Select Page

ARMENA MOULTON, Appellant, v. REPUBLIC OF LIBERIA, Appellee.

RE-SUBMITTED FEBRUARY 17, 1911. DECIDED FEBRUARY 24, 1911.

Toliver, C. J., Wood and McCants-Stewart, JJ.

When the evidence is clear and the trial regular, the judgment will not be disturbed. 

Mr. Chief Justice Toliver delivered the opinion of the court: 

Arson—Appeal from Judgment. This case comes up on a bill of exceptions from the Court of Quarter Sessions and Common Pleas for Montserrado County, at its September term, A. D. 1911. 

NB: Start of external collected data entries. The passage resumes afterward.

Simulation summary

crystal; symmetry; functional; electron effective mass [m0]
LaLuAl2O6; I-42m; PBE; 0.76
orthorhombic Al2InAs3; C222; PBEsol; 0.08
According to r2SCAN, the copper germanide Cu3Ge in P63/mmc, hexagonal has a modulus of rigidity (G) of 49.2 GPa, a Young's modulus (Y) of 133 GPa, a Poisson's ratio (μ) of 0.35, a crystal density of 8.83 g/cm3, an incompressibility K of 145 GPa and an A^U of 0.00.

{"compound": "HfZrCN", "space_group": "R3m", "system": "(11-20) surface, 6.5 Å film", "method": "DFT-r2SCAN", "work function [eV]": 3.26}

Task: estimate the r2SCAN+rVV10 result for Nb₃TaS₈ (#160).
Answer: calculated band gap 0.00 eV

Q: What does HLE16 give for a (010) slab of barium orthosilicate (#11) (14.2 Å film)?
A: The E_vac − E_VBM is 6.56 eV.

Q: What does r2SCAN give for Sn substituting for Bi in SrZnBiF (P4/nmm) (1 in 8)?
A: The lattice parameter along the a axis is 4.332 Å, the cell length c is 9.685 Å, the avg. dopant–NN distance (4 neighbors) is 2.703 Å and the ΔV/V (per-atom volumes) is -0.234 %.

Q: What does PET-MAD-S 1.6 (machine-learned potential) give for a neutral Ba vacancy (12-fold site) in MgSrBa₂ (#99) (32-atom cell, from the pure elements)?
A: The formation enthalpy is 0.75 eV.

Q: What does PET-OMat-S (machine-learned potential) give for La2Pd4InAl (P-3m1)?
A: The bulk modulus B0 is 80 GPa.

Task: estimate the PBEsol result for Al₄Ru₅Ti (#123).
Answer: lowest zone-centre optic mode frequency (negative when imaginary) 79.66 cm^-1

Q: What does PBEsol give for a sheet of InSbSe3?
A: The E_vac − E_VBM is 5.18 eV.

Task: estimate the HSE06 result for a neutral Sn vacancy in SnAu₂Mg₄ (#166) (28-atom cell, from the pure elements) (remark: doubtful: it includes the strain energy of another functional's geometry).
Answer: formation enthalpy 0.23 eV

Q: What does r2SCAN+rVV10 give for a neutral Te vacancy (next to 2 Ti and 1 Zr) in a sheet of Ti₃ZrTe₈ (36-atom cell)?
A: The calculated electronic gap between occupied and empty levels is 0.000 eV.

Q: What does EAM (force field) give for NiPtFe₂ (#139)?
A: The stiffness matrix element C44 is 88.77 GPa, the isotropic Poisson ratio (VRH) is 0.380, the longitudinal wave speed cL in a polycrystal is 4.260 km/s, the shear sound speed (polycrystalline) is 1.874 km/s and the Debye temperature from elastic wave velocities is 276.8 K.

Q: What does r2SCAN give for a (100) slab of Zn₂HgSSe₂ (#119) (8.0 Å film)?
A: The calculated min. direct gap is 1.356 eV.

Task: estimate the PBEsol0 result for BiSb₂Te₃ (#164) (remark: doubtful).
Answer: calculated max. energy gap near EF 0.322 eV and calculated electronic gap between occupied and empty levels 0.322 eV

Task: estimate the HSE06 result for a neutral Cu vacancy in Al₃Cu₂NiScY₂ (#38) (36-atom cell).
Answer: density of states N(E) averaged over approximately EF ± 0.4 eV 0.555 states/eV per atom

Task: estimate the GAM result for WMoBa₃O₉ (#161).
Answer: harmonic mean of the directional hole effective masses 5.762 m₀

Task: estimate the vdW-DF3-opt2 result for SnAg₈Sc₁₀Si (#139) (remark: doubtful: it includes the strain energy of another functional's geometry).
Answer: enthalpy of formation -0.37 eV/atom

Q: What does LDA give for YRhAl4Ge2 (R-3m) (remark: doubtful: it includes the strain energy of another functional's geometry)?
A: The enthalpy of formation is -0.62 eV/atom.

DFT results

Calculations on PbHg2S3 (Cc, No. 9) (keeping the CdHg2S3 lattice) with GGA-PBEsol (remark: doubtful: a control may not isolate what it is meant to, or may not be quite as described) yield a theoretical band gap of 1.20 eV.

As measured, unstrained Cu3N (anti-ReO3, Pm-3m) has an optical gap of 1.92 eV (UV-vis absorption). Calculations on anti-ReO3 copper nitride (under uniaxial strain of +1.5% in the [111] direction) with CAM-B3LYP yield a theoretical band gap of 3.65 eV.

Calculations on ZnPbP2 (I-42d) with WC yield a theoretical band gap of 0.00 eV.

Calculations on In2Ga4NP4As (P1) with LC-ωPBE yield a theoretical band gap of 5.76 eV.

With DSH, we obtain for argyrodite Li6PO5Cl a theoretical band gap of 9.44 eV.

Experiment gives unstrained CdS (P63mc) a band gap of 2.4 eV (295 K). Calculations on cadmium sulfide (R3m, No. 160) (under biaxial strain of +2.25% in the (0001) plane) with DFT-LDA yield a theoretical band gap of 1.10 eV.

Experimentally, Kr (solid) at ambient pressure has a band gap of 11.6 eV (direct). With HSE06+D3, we obtain for krypton (Pm-3n, No. 223) (at a pressure of 3 GPa) a theoretical band gap of 8.46 eV.

With B3PW91, we obtain for CdZn4S4Se (R3m, No. 160) a theoretical band gap of 2.12 eV.

Calculations on Rb4AuBr3 (Cmmm) with r²SCAN yield a theoretical band gap of 3.72 eV.

Calculations on barium carbonate (R32, No. 155) with DD-PBE0 yield a theoretical band gap of 7.93 eV.

Calculations on MgCdB4C4 (P2/m, No. 10) with r²SCAN yield a theoretical band gap of 0.93 eV.

Calculations on Cd5Cu (P-3m1, No. 164) (keeping the Ag5Cu lattice) with optB88-vdW yield a theoretical band gap of 0.00 eV.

crystal & space group & case & theory & result \\
\hline
titanium zirconium vanadium telluride TiZrVTe$_6$ & Cm & +1.6% equibiaxial strain in (001) & rVV10 & total magnetic moment per atom 0.2 μ_B/atom \\
C$_{16}$H$_{12}$N$_8$O$_2$ & P$\bar{1}$ & - & rVV10 & volume 10 Å3/atom \\
ordered Ca$_4$Mg$_{2.5}$Zn$_{0.5}$ & Cmmm & at 2 GPa & r2SCAN & largest Zn–ligand distance in the first coordination shell 3.221 Å; volume change -6.865 % \\
K$_2$TeCl$_4$I$_2$ & I4/m & - & sX-LDA & calculated E$_g$ (direct) 2.554 eV \\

Computed values

monoclinic zirconium dioxide, vacancy on the zirconium sublattice, charge -4, atom: Zr with 7 O at 1.95 to 2.41 Å, 3.2 Å from the defect by r²SCAN -> QTAIM atomic charge of Zr in the ground state 2.62 e, Bader charge difference Δq of Zr (defective minus pristine crystal) -0.04 e
monoclinic ordered Hf₀.₅Zr₀.₅O₂ (No. 7), carbon on the oxygen site paired with a vacancy on the oxygen sublattice, polar orthorhombic phase, Hf and Zr in alternate (001) planes, charge -2, on the O site with 2 Hf at 2.13 to 2.25 Å and 2 Zr at 2.13 to 2.26 Å and the O site with 2 Hf at 2.12 to 2.24 Å and 2 Zr at 2.15 to 2.26 Å by r²SCAN -> Bader charge of one Zr atom 1.7 Å from the defect center 2.25 e, Bader charge of one Zr atom 1.8 Å from the defect center 2.30 e, Bader charge of one O atom 2.7 Å from the defect center -1.32 e, Bader charge of one O atom 2.8 Å from the defect center -1.36 e, Bader charge of one O atom 2.9 Å from the defect center -1.33 e, average Bader charge of 3 O atoms 3.0 Å from the defect center -1.35 e
a-SiO₂ (4.1 OH/nm²), Zr atom (in C4H12N2Zr; bonded to 2 N, and to 2 O of the surface) of the adsorbed product of the step O-H* + O-Zr(NMe2)3* → (O)2Zr(NMe2)2* + HNMe2 (earlier: Zr(NMe2)4 binds at O-H and loses NMe2 as HNMe2), coverage 0.69 per nm² by r2SCAN on r2SCAN+rVV10 geometries (remark: one small patch, and a learned potential made the glass; the surface is metastable, as it has a lower form; the product may have lower forms) -> Q_Bader of Zr (ground state) 2.44 e, Bader charge of Zr with the core hole (hole charge included) 2.41 e, Bader electrons gained by the adsorbate upon core-hole creation (overestimates the charge transfer) 0.31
Ga2NSb (P3m1) (at 5 gigapascals) was studied in PBEsol, where its cell volume per atom equals 17.1 Å³ per atom.
Sc2Ti3N4 (P-3m1) (-1% biaxial strain in the (0001) plane) was studied in optPBE-vdW, where its cell volume per atom equals 11.2 Å³ per atom.
Within PBEsol, B2 FeRh (Pm-3m) is found to have a cell volume per atom of 13.0 Å³ per atom. When it is measured, the volume is 13.41 Å³/atom (diffraction).
PbTi2SnO6 (Fm-3m) (at 8 gigapascals) was studied in SG4, where its cell volume per atom equals 11.5 Å³ per atom.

## SrYScO4 (Pnma)
r2SCAN+rVV10 results
mean atomic volume: 13.3 Å^3/atom

## magnesium metagermanate (P2$_1$/c)
r²SCAN results
formation energy per atom: -2.35 eV/atom
measured: MgGeO3 (phase not stated): formation enthalpy = -1208.3 kJ/mol, or -2.5046 eV/atom (298 K)

## InTeS (P2$_1$), temperature: 900, bands: hse06, carriers: electrons, doping: 19
strained cells' stresses (r2SCAN+rVV10) results
longitudinal elastic modulus (AMSET input): 25 GPa

## orthorhombic tin(II) tungstate
r²SCAN results
modulus of elasticity in shear: 44 GPa
Young's modulus: 111 GPa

First-principles data

According to r²SCAN, Ag3NbSe4 [P-43m, #215] has a scattering efficiency of the strongest Raman line above 50 cm⁻¹ of 1542.9 10⁻⁹ per cm and steradian, a scattering efficiency of all the Raman lines above 50 cm⁻¹, longitudinal ones aside of 3563.4 10⁻⁹ per cm and steradian, a share of the strongest Raman line in the spectrum's area of 43 % and a highest vibration at Γ, without the longitudinal shift of 282 cm⁻¹.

At the r2SCAN level, In3GaTe4 (I422, #97) (-1.5% equibiaxial strain in (110)) shows a lattice constant a of 8.445 Å, a lattice constant c of 7.078 Å, a volumetric mass density of 6.084 g/cm^3, a mean nearest-neighbour (NN) spacing of 2.999 Å, a shortest Te–neighbor distance in the first coordination shell of 2.818 Å and a longest Te bond length in the first coordination shell of 2.827 Å. At the PBE0 level, marcasite FeS2 (+1.6% uniaxial strain parallel to [001]) shows a calculated minimum direct energy gap of 3.450 eV. According to PBEsol, an isolated sheet of PbCl2 (biaxially strained in plane by +3%) has a mean nearest-neighbour (NN) spacing of 2.913 Å, a vertical distance between the top and bottom atoms of 2.812 Å, a shortest Pb–neighbor distance in the first coordination shell of 2.913 Å and a longest Pb bond length in the first coordination shell of 2.913 Å. According to PBEsol, Li2PbSn (P4/mmm, #123) (remark: doubtful: the k-mesh, or the interpolation on it, may be too coarse) has a N(E) within ~0.2 eV of EF of 0.401 states/eV per atom and an average Fermi velocity of 9.944 10⁵ m/s.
Compound	Theory	Remark	Reaction energy at infinite separation of the adsorbed species [eV]
surface reaction CH2N_ads → HCN_ads + H_ads on single-crystal Ru(10-11)	rev-vdW-DF2	not checked against measurements	-0.27
the reaction MoCpN* → Mo(Cp)* + N* on Mo(111)	r2SCAN+rVV10//rev-vdW-DF2	this method puts whole depositions too far uphill	-0.40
LDA run on Zn2SSe (R3m), neutral Zn vacancy (next to 3 S and 1 Se), 28-atom cell finished: largest spin moment on one atom = 0.000 μB
r2SCAN run on orthorhombic SRO, (001) slab, thickness t = 11.2 Å (remark: doubtful: differences from other cells or methods may come from unequal k-meshes, smearings or other settings) finished: largest spin moment on one atom = 1.053 μB
PBEsol run on MnBi2Se4 (P-1, no. 2) (remark: not the ground state) finished: largest spin moment on one atom = 4.137 μB [experimental value: MnBi2Se4 (C2/m): ordered moment 3.45 μB (single crystal, for Mn, 4.2 K, single-crystal neutron diffraction)]
PBEsol+U run on defect chalcopyrite manganese thiogallate finished: largest spin moment on one atom = 4.280 μB
r2SCAN+rVV10 run on VCrP2Se8 (C2, no. 5), nanosheet, number of layers: 2 finished: largest spin moment on one atom = 2.877 μB
LDA run on ReAg2Cl6 (R-3, no. 148), nanosheet, 1 layer thick finished: largest spin moment on one atom = 0.062 μB
PBEsol+U run on cobalt rhodite (I41/amd, no. 141) finished: largest spin moment on one atom = 2.584 μB [experimental value: CoRh2O4 (cubic spinel, Fd-3m): ordered moment 3.11 μB (for Co, 4 K, neutron powder diffraction)]
PBEsol run on chromium tantalate (Cmmm, no. 65), (010) slab, thickness t = 6.6 Å (remark: doubtful: differences from other cells or methods may come from unequal k-meshes, smearings or other settings) finished: largest spin moment on one atom = 2.266 μB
DFT results

Within r2SCAN+rVV10, tetrakis(dimethylamido)hafnium adsorbed on a full inhibitor layer of iodoethane (bound by EtI → C2H5* + I*; 1.7 per nm²), less one molecule per cell, on a-HfO2 (6.7 OH/nm²) (in-plane cell area 1.19 nm²) (remark: one patch of a glass that a learned potential made) is found to have a closest N···H contact, N of the molecule to H of the surface of 1.72 Å, a closest N···Hf contact, N of the molecule to Hf of the surface of 2.38 Å, a closest Hf···O contact, Hf of the molecule to O of the surface of 2.29 Å, a Δz of the precursor's Hf from the undisturbed layer's top heavy atom, positive above it of -0.8 Å and a net Bader charge on the adsorbed molecule of 0.10 e.

Tetrakis(dimethylamido)titanium adsorbed on a full inhibitor layer of (dimethylamino)trimethylsilane (bound by SiMe3(NMe2) + H* → SiC3H9* + C2H7N; 3.4 per nm²), less one molecule per cell, on a-TiO2 (4.1 OH/nm²) (in-plane cell area 1.46 nm²) was studied in r2SCAN+rVV10 (remark: one patch of a glass that a learned potential made), where its closest N···H contact, N of the molecule to H of the surface equals 1.70 Å, its Δz of the precursor's Ti from the undisturbed layer's top heavy atom, positive above it equals 0.5 Å and its net Bader charge on the adsorbed molecule equals 0.08 e.

Within r2SCAN+rVV10, aniline adsorbed on α-cristobalite SiO2(101) surface with a single-silanol density of 4.9 nm⁻² (in-plane cell area 1.63 nm²) is found to have a closest N···H contact, N of the molecule to H of the surface of 1.89 Å, a closest H···O contact, H of the molecule to O of the surface of 2.09 Å and a net Bader charge on the adsorbed molecule of 0.07 e.

Within r2SCAN+rVV10, pentakis(dimethylamido)tantalum adsorbed on amorphous Si3N4 surface with 4.3 NH2 nm⁻² and 4.3 NH nm⁻² (in-plane cell area 1.16 nm²) (remark: one patch of a glass that a learned potential made; the slab has a lower form) is found to have a closest N···H contact, N of the molecule to H of the surface of 2.37 Å and a net Bader charge on the adsorbed molecule of -0.01 e.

The material facts contained in the records are that on the 30th of April A. D. 1909, Armena Moulton, the appellant, at the settlement of Virginia, Montserrado County, set fire to and burnt down a dwelling house belonging to one A. B. Moulton. The trial of the cause was regularly conducted in the court below, and a verdict and judgment was recorded against the appellant. According to the records the statements of the witnesses in the cause were explicit and in no way showed any ambiguity. According to our law, arson is the wilful and malicious burning of a dwelling house as defined by the criminal code. The witnesses in their statements said the house burnt was the place of abode of one A. B. Moulton and his family, and that it was a permanent structure: hence the court and jury could arrive at no other conclusion. 

The court, therefore adjudges, that the judgment of the lower court be affirmed; and that a mandate be issued to the court below as to the effect of this affirmation. 

C. B. Dunbar, for appellant. 

C. D. B. King, Attorney General, for appellee.